First woman seen in over a month - a BAM!
Those guys that could not cut the mustard, and that would get sent back a week; watching them wait outside the duty hut with seabag and rifle, wondering if they will ever make it.
Graduation week, and getting to go to the base theatre to see a movie! Being treated as pond scum by the DI - which meant that we were moving up from whale shit!
As we were about to graduate, watching new recruits in their tennis shoes and un-bloused utilities, walking arm-in-arm, making cow and duck sounds.
The mass religious conversions after the first Sunday, when those not going to church were digging holes while we went to mass - the next Sunday church attendance was close to 100%; the DI's reference to Mormons as LSD's.
My father went through NTC in the 50's.
AKA Phantasy Island, where women become Marines.
Bams have feelings too! :-)
I remember:
1. I was a local SoCal boy and was dropped off in the EARLY AFTERNOON by my recruiter, that bastard. The Marines hazed me all day until the buses full of recruits showed up at midnight. I was given a traditional first meal of hard chipped beef and tabasco sauce, white bread, and applesauce on the side. Revolting. I had nothing but that to go on for the first 24 hours, which was pure agony.
2. The bus ride from MCRD to RFTD in 2nd phase. We had to keep our heads down in the bus so as not to be seen by civilians. That was the only time I remember napping during the day for a blissful 40 mins.
3. The frightening leadup to the dreaded 'Mount Mother****er' at RFTD. What a letdown when I finally saw it. I zipped right up to the summit. In the fleet, I climbed hills far worse carrying far more not too far from Mt. Mother.
4. The amusing little signs over the 'Slide for Life' on the Confidence Course that warned of disturbing the habitat of endangered guppies.
5. The disagreeable platoon Guide we had who thought it was his job to terrorize fellow recruits when the DIs went to sleep. In first phase, he fell from the top of the rope climb into the sand pit and shattered his ankle. I laughed and got burned for it by the DIs.

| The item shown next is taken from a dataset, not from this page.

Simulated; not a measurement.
{"formula": "RbLiWBr6", "space_group": "C2/c", "property": "band gap", "method": {"name": "HSE06, without phonons or spin–orbit coupling", "program": "dft", "known_error": "In our one test on a magnet of a 4d or 5d metal HSE06's gap was about 2 eV wider than the measured one, and in 44 magnetic insulators of 3d metals it missed by 0.7 eV on average."}, "notes": ["Spin–orbit coupling, which is left out, may change this gap.", "An atomic sphere holds only a third to three quarters of a 4d or 5d ion's spin.", "Coordinates of k are in the reciprocal axes of the conventional cell.", "The remaining notes are on the crystal's structure and ground state.", "The crystal's structure is within 0.1 Å of space group P-31c.", "The magnetic orders were compared without spin–orbit coupling, which is strong on W, and can change which is lowest.", "r²SCAN+U+rVV10 can choose the wrong magnetic order, or give one to a crystal that really has none.", "With a U, an order of the d orbitals can distort a crystal far more than it really does."], "caution": "The crystal's structure or ground state is in some doubt; see the notes after the results.", "values": {"band_gap_eV": 1.27, "gap_type": "direct", "valence_top_at": "zone-boundary point k = (0, 1, 0)", "conduction_bottom_at": "zone-boundary point k = (0, 1, 0)", "least_direct_gap_eV": 1.27, "band_gap_with_spin_orbit_eV": null, "sizes_of_the_largest_moments_within_atomic_spheres_μB": {"W": 1.35}}, "structure": {"cell": {"a": 6.803, "b": 11.783, "c": 14.963, "beta": 90.37}, "sites": [["Rb", "4a", 0, 0, 0], ["Li", "4e", 0, 0.3339, 0.25], ["W", "4e", 0, 0.6679, 0.25], ["Br", "8f", 0.129, 0.4925, 0.8503], ["Br", "8f", 0.1728, 0.1884, 0.8497], ["Br", "8f", 0.192, 0.1779, 0.3479]], "relaxed_in": "r²SCAN+U+rVV10 (U = 3 eV on W)", "starting_structure": "a calculated one from the Alexandria database"}, "ground_state": {"method": "r²SCAN+U+rVV10", "program": "dft", "energy_above_hull_meV_per_atom": 51, "band_gap_eV": 1.46, "band_gap_with_spin_orbit_eV": 1.48, "magnetic_order": "antiferromagnetic", "kind_of_order_is_decided_in_this_method": false}, "notes_on_the_results": {"notes": ["The conduction bands are as low at the zone-boundary point k = (0, 1, 0.5), to within 0.01 eV.", "HSE06 with spin–orbit coupling isn't set up here for magnets. The change that the coupling makes in r²SCAN+U+rVV10 would leave a gap of 1.29 eV, but what it does to this partly filled shell there needn't hold in HSE06.", "The remaining notes are on the crystal's structure and ground state.", "The crystal's relaxation began in space group P-31c with 18 atoms in the primitive cell, and didn't keep that symmetry.", "The magnetic order is undecided, since the lowest states are too close to rank with confidence.", "The gap depends on the order: in r²SCAN+U+rVV10 and on the same k-points, another state, with a net moment of 2.0 μB per formula unit, has a gap that is 0.05 eV narrower.", "The gap in r²SCAN+U+rVV10 may be too narrow, but a U on Mo or W can also open a gap in a crystal that is really a metal."]}, "run_times": {"this_property": ["HSE06 single point with band energies (18 atoms, 12 k-points, bands at 4 k-points, spin-polarised): 95 s on 16 vCPUs (Intel Xeon).", "HSE06 single point with band energies (18 atoms, 12 k-points, bands at 4 k-points, spin-polarised): 89 s on 32 vCPUs (Intel Xeon).", "PBEsol+U single point, 2 runs (18 atoms, 9 k-points, spin-polarised): 15 to 28 s each on 4 vCPUs (Intel Xeon).", "PBEsol+U search for the lowest filling of the orbitals (18 atoms, 9 k-points, spin-polarised, light settings): 2.2 min on 4 vCPUs (Intel Xeon).", "Together these used 85 vCPU-minutes."]}}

I know he was still in PCP platoon when I graduated because he had to 'Gangway, Marine!' for me at the chow hall with my high & tight, cardboard-stiff utilities, bloused cuffs, shiny boots, and coveted 'elite' green t-shirt while he had a gray sweatshirt, crutches, and a cover that looked like 'Jiffy Pop®'. Yes, he was still yelling at some other PCP recruit as I came up from behind him. Quite happy to leave that miserably unlucky schmuck in my wake, I was.

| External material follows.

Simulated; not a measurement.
{"formula": "Zr3IrPt2Al3", "space_group": "P-62m", "property": "orbital make-up of the electronic states", "method": {"name": "r²SCAN, with Löwdin's projections of the states", "program": "our DFT code", "known_error": "In our tests on 61 crystals, our DFT code and VASP agreed within 0.05 eV on a centre and 1 point on a share nine times in ten, but another choice of orbitals often changes a share by 10 to 60% of itself, and typically moves a centre by 0.1 eV, or by 0.3 for an early metal's d and 0.7 for a metal's p."}, "notes": ["Our DFT code projects the states on free atoms' orbitals, made orthogonal by Löwdin's method, and our own script averages over energy, so counts and shares are approximate.", "A shell's centre is the mean energy of the middle 80% of its filled states, over all its element's atoms, and its marks are the means around their 10% and 90% points. Its count includes its share of the bonds, so a formally empty shell has one too.", "Energies are from the Fermi level, and states are counted down to −12 eV, or −17 for Zr 4d and Al 3p. A shell may have gaps between its marks, so its centre is a mean and needn't be a level. Weight in a distant band can pull a mark far out, and the centre too.", "Densities of states are of both spins, and are converged to about 5%, except beside narrow peaks and in dips. Those at the Fermi level are averaged over about 0.1 eV, so beside a steep edge they take in its tail.", "The rest of the states lies in shells that aren't named, such as most elements' outer s, or in no orbital, as between the atoms. Most metals' empty p shells aren't projected on, so their neighbours' counts and shares take in part of that weight.", "These states are calculated without spin–orbit coupling, which would split Ir 5d and Pt 5d."], "values": {"filled_shells": {"Zr 4d": {"electrons_per_atom": 2.9, "centre_eV": -2.46, "lower_mark_eV": -5.5, "upper_mark_eV": -0.3}, "Ir 5d": {"electrons_per_atom": 8.0, "centre_eV": -3.37, "lower_mark_eV": -5.0, "upper_mark_eV": -1.9}, "Pt 5d": {"electrons_per_atom": 8.9, "centre_eV": -4.14, "lower_mark_eV": -5.2, "upper_mark_eV": -2.7}, "Al 3p": {"electrons_per_atom": 2.3, "centre_eV": -3.43, "lower_mark_eV": -6.8, "upper_mark_eV": -0.6}}, "states_at_the_fermi_level_per_eV_per_atom": 0.59, "mean_states_per_eV_per_atom_in_ranges_from_the_fermi_level": {"−1.5 to 0 eV": 0.63, "−0.3 to 0 eV": 0.53, "0 to 0.3 eV": 0.68, "0 to 1.5 eV": 0.53}, "shares_at_the_fermi_level_percent": {"Zr 4d": 51, "Al 3p": 24, "Pt 5d": 9, "Ir 5d": 6, "the rest": 11}, "states_at_the_fermi_level_per_eV_per_atom_of_its_element": {"Zr 4d": 0.89, "Ir 5d": 0.31, "Pt 5d": 0.23, "Al 3p": 0.41}}, "structure": {"cell": {"a": 6.664, "c": 4.127}, "sites": [["Zr", "3f", 0.4114, 0, 0], ["Ir", "1a", 0, 0, 0], ["Pt", "2d", "1/3", "2/3", 0.5], ["Al", "3g", 0.7576, 0, 0.5]], "relaxed_in": "r²SCAN", "starting_structure": "a calculated one from the Open Quantum Materials Database"}, "ground_state": {"method": "r²SCAN", "program": "our DFT code", "energy_above_hull_meV_per_atom": 0, "magnetic_order": "none"}, "notes_on_the_results": {"notes": ["Within 1.5 eV of the Fermi level the density of states, per eV and atom and averaged over about 0.1 eV, is highest (0.98) at +1.35 eV. Within 1.5 eV of the Fermi level it is lowest (0.12) at +1.00 eV."]}, "run_times": {"this_property": ["Our DFT code, r²SCAN single point with density of states (9 atoms, 324 k-points, 2,304-point k-mesh for the density of states): 11 s on 16 vCPUs (AMD EPYC)."]}}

6. The crack of rifles at 6:00am on Edson Range when the early morning fog smells like sea salt and decaying seaweed.
7. The red clay dirt ("California Loam") from the pits near the barracks at Edson Range: "Hi Ho! Hi HO! It's TOOOO the pit we GO! To bend and thrust and eat some dust ...Hi HO, Hi HO, Hi HO, Hi HOOOO!"
8. "Indy 500" the week before graduation: Put your footlockers on your bunks, fill two GI cans with soapy water, kick them over, grab your white hand towel, assume 'mountain climber' position on the floor, and use your feet to propel you in 100 slippery laps around the perimeter of the squad bay in an ocean of water until someone collapses from exhaustion or the SDI ("Daddy") comes in and saves you from the juniors. Worst punishment ever endured in all of USMC Basic.

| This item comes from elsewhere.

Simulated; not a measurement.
{"formula": "BaGa2O4", "space_group": "P6_3", "property": "Bader charges", "method": {"name": "r²SCAN, with Bader's analysis of the density", "program": "our DFT code", "known_error": "In our tests on over 100 crystals, our DFT code's and VASP's mean charges of an element differed by 0.01 e in the median, and by about 0.3 e at most, in perchlorates, where our DFT code's match a calculation with all the electrons."}, "notes": ["Sites are numbered by element in the order of the structure's list, and are given only where an element's atoms differ by 0.05 e or more.", "A Bader charge is not an oxidation state: in a salt it's usually smaller, and in an alloy it also counts how the atoms share the space.", "Our own script averages the atoms' charges, and gives any maximum of the density on a bond between two like atoms of a non-metal or metalloid to those atoms.", "The remaining notes are on the crystal's structure and ground state.", "The gap in r²SCAN is typically 20 to 30% too narrow, by our tests."], "structure": {"cell": {"a": 10.719, "c": 8.836}, "sites": [["Ba", "2a", 0, 0, 0], ["Ba", "6c", 0.018, 0.5078, 0.4805], ["Ga", "2b", "1/3", "2/3", 0.283], ["Ga", "2b", "1/3", "2/3", 0.7056], ["Ga", "6c", 0.1493, 0.8258, 0.7879], ["Ga", "6c", 0.152, 0.8228, 0.1726], ["O", "2b", "1/3", "2/3", 0.4947], ["O", "6c", 0.0014, 0.6851, 0.6728], ["O", "6c", 0.0072, 0.8327, 0.271], ["O", "6c", 0.0763, 0.7721, 0.9804], ["O", "6c", 0.1696, 0.6672, 0.2295], ["O", "6c", 0.1746, 0.4955, 0.7631]], "relaxed_in": "r²SCAN", "starting_structure": "a calculated one from the Materials Project"}, "values": {"mean_charges_e": {"Ba": 1.64, "Ga": 1.91, "O": -1.37}, "charges_of_unlike_sites_e": {"O1": -1.41, "O2": -1.36, "O3": -1.35, "O4": -1.38, "O5": -1.36, "O6": -1.36}, "mean_basin_volumes_Å3": {"Ba": 25.3, "Ga": 9.1, "O": 16.5}}, "ground_state": {"method": "r²SCAN", "program": "our DFT code", "energy_above_hull_meV_per_atom": 6, "magnetic_order": "none"}, "notes_on_the_results": {"notes": ["The remaining notes are on the crystal's structure and ground state.", "The crystal lies 6 meV per atom above another structure of this formula, one built by analogy with a form of BaFe₂O₄, in space group Cmc2_1."]}, "run_times": {"this_property": ["Our DFT code, r²SCAN single point with Bader charges (56 atoms, 80 k-points): 59 s on 16 vCPUs (AMD EPYC)."]}}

9. I actually *liked* the gas chamber. I got in trouble again for laughing with snot running from my nose to my toes with my arms stretched out to the side. I wanted to go in again. Worst trouble I ever got in was when the prohibited MRE gum (two green Chicklets) fell out of my chest pocket *while* I was bending for some other perpetration I was guilty of.
10. Saved the best for last: I found a whole unsmoked cigarette on the ground near the porta-crappers in the field at RFTD. It was fresh too. I carried it around surreptitiously all day in my chest pocket (buttoned up this time after the lamentable 'Chicklet incident') until nighttime where I smoked it all alone in my fighting hole. That still counts as one of the finest seven minutes of my life. I returned the favor later on in the fleet when I dropped a cig or two near the same recruit training area as I was passing through in a LAV-25. If some recruit got caught, that's his problem.